§ **WHAT IS BEING ASKED**:
Return each line of the records holding the string "cubic".

[Items from a dataset]
Computed values

Crystal; Symmetry; System; Theory; Remark; Result; measured
β-zinc phosphate; -; -; HSEsol; -; E_f -2.1 eV/atom; Zn3(PO4)2 (phase not stated): formation enthalpy = -2892 kJ/mol (298 K)
Li2Mg30Zn8O39; P4/mmm, tetragonal; -; r2SCAN; -; bulk modulus B0 160 GPa; -
Ag8As; I4/mmm, tetragonal; -; r2SCAN; -; "shear modulus μ 24 GPa; E-modulus 68 GPa"; -
Mn2NiPd5; Cmmm, orthorhombic; -; r2SCAN; -; "D_calc 10.14 g cm⁻³; energy relative to competing phases 32 meV atom⁻¹; cohesion energy 4.27 eV/atom; density of states at the Fermi level 0.64 per eV per atom"; -
Nb3Ge2N2(0001) slab; P-6m2, hexagonal; slab: large; learned potential, on a structure that it relaxed and DFT didn't; -; adsorption energy of CO predicted by a machine-learned interatomic potential on its own optimized structure, with no DFT optimization -0.10 eV; -
W3TeSe5; Cmc21; -; r2SCAN+rVV10; -; "shear modulus μ 36 GPa; E-modulus 86 GPa"; -
CdIn2Se4; R-3m; -; HSE06+D3; -; calculated energy band gap 0.8 eV; CdIn2Se4 (α, P-42m): band gap = 1.55 eV (indirect, photoconductivity)
Sr3SnTe4; R3m, rhombohedral; -; r2SCAN+rVV10; -; E_f -1.6 eV/atom; -
Bi2Nb3S6; P63/mcm; -; r2SCAN; -; "shear modulus μ 27 GPa; E-modulus 73 GPa"; -
Ba2CdSeO6; Fm-3m, cubic; -; HSE06; -; E_f -1.7 eV/atom; -
Na2Ba4C12H7; P-3m1; -; r2SCAN+rVV10; -; bulk modulus B0 71 GPa; -
NdMoN3; R3c, rhombohedral; -; r2SCAN; -; average volume per atom 13 Å^3/atom; -
Zn2GeTe4; I-4, tetragonal; -; r2SCAN+rVV10; -; "D_calc 5.72 g cm⁻³; energy relative to competing phases 15 meV atom⁻¹; cohesion energy 2.80 eV/atom"; -
HfPt5Zn2; I4/mmm; (001) surface, sites: 2; the study of adsorption in the RPA (on RPBE's orbitals and structures); -; RPA energy of CO bound to a single surface atom minus that at its lowest-energy other site 0.75 eV; -
Ni8PtBe3Si4; Pm-3m, cubic; -; r2SCAN; -; average volume per atom 10 Å^3/atom; -
Mg9In2O12; C2/m; -; HSE06; -; calculated lowest direct bandgap 3.79 eV; -
LiZnTlGeP4; I-4, tetragonal; face: (0 0 1); a learned potential, on slabs that it relaxed and DFT didn't; -; "Wulff-averaged surface energy from slabs optimized by a machine learning interatomic potential without DFT relaxation 0.58 J/m^2; Wulff area fraction of the main facet family from slabs relaxed with a machine-learning potential but not with DFT 27 %; flatness of the Wulff polyhedron based on surface slabs relaxed only with a machine-learned force field 1.64; elongation of the Wulff construction from slabs optimized with a machine learning interatomic potential but not with DFT 1; equilibrium morphology sphericity (slabs optimised by ML potential, not by DFT) 0.93; area fraction of {001} facets in the Wulff shape (MLIP-relaxed slabs, no DFT relaxation) 27 %"; -
CuAlBPN4; I-4, tetragonal; -; r2SCAN; -; "shear modulus μ 162 GPa; E-modulus 405 GPa"; -
Ta5C3N3(101) slab; C2/m, monoclinic; -; r2SCAN; -; surface energy per unit area 1.4 J/m^2; -
Mn5Co4Au4Sn; Cmmm, orthorhombic; -; r2SCAN; -; E_f -0.2 eV/atom; -
Li16Ca8Si7O28(O2)2(112) slab; I-42m, tetragonal; -; r2SCAN; -; surface energy per unit area 1.0 J/m^2; -
Co2GeAs3(100) slab; P2_1, monoclinic; slab: large; RPBE; -; "E_ads(H) from RPBE -0.08 eV; E_ads(S) from RPBE -0.43 eV; DFT-RPBE ΔΔE_ads(H − S) 0.35 eV"; -
DyY3S6; P2_1/m, monoclinic; start: r²SCAN; GW (G₀W₀@r2SCAN); 4f levels left out; calculated energy band gap 1.8 eV; -
SrLaCuS3; Pnma, orthorhombic; -; r2SCAN; -; bulk modulus B0 67 GPa; -
NbNF2; P3_121, trigonal; -; PBEsol; -; net magnetization 0.0 μB/atom; -
Tl2Ba5Mn5(SO4)12(1-10) slab; P1, triclinic; -; r2SCAN+U; may be polar; surface energy per unit area 0.4 J/m^2; -
SrTmCuS3; Cmcm, orthorhombic; -; r2SCAN; 4f levels left out; calculated lowest direct bandgap 1.73 eV; band gap = 2.57 eV (powder, diffuse reflectance)
Cu2BeSiTe4; Pc, monoclinic; -; r2SCAN+rVV10; -; "D_calc 5.65 g cm⁻³; energy relative to competing phases 13 meV atom⁻¹; cohesion energy 3.54 eV/atom"; -
KGa2RuO6; Cmcm, orthorhombic; -; r2SCAN+rVV10; -; "D_calc 4.32 g cm⁻³; energy relative to competing phases 88 meV atom⁻¹; cohesion energy 4.80 eV/atom"; -
NiTiN2; I-42d, tetragonal; -; r2SCAN; -; average volume per atom 11 Å^3/atom; -
BaCoGa6; P4/mmm, tetragonal; -; r2SCAN; -; "D_calc 6.57 g cm⁻³; energy relative to competing phases 77 meV atom⁻¹; cohesion energy 3.29 eV/atom; density of states at the Fermi level 0.32 per eV per atom"; -
CdBe4Te5(210) slab; I-4, tetragonal; -; r2SCAN+rVV10; -; surface energy per unit area 0.5 J/m^2; -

§ **RESPONSE TO THIS EXERCISE**:
Ba2CdSeO6; Fm-3m, cubic; -; HSE06; -; E_f -1.7 eV/atom; -
Ni8PtBe3Si4; Pm-3m, cubic; -; r2SCAN; -; average volume per atom 10 Å^3/atom; -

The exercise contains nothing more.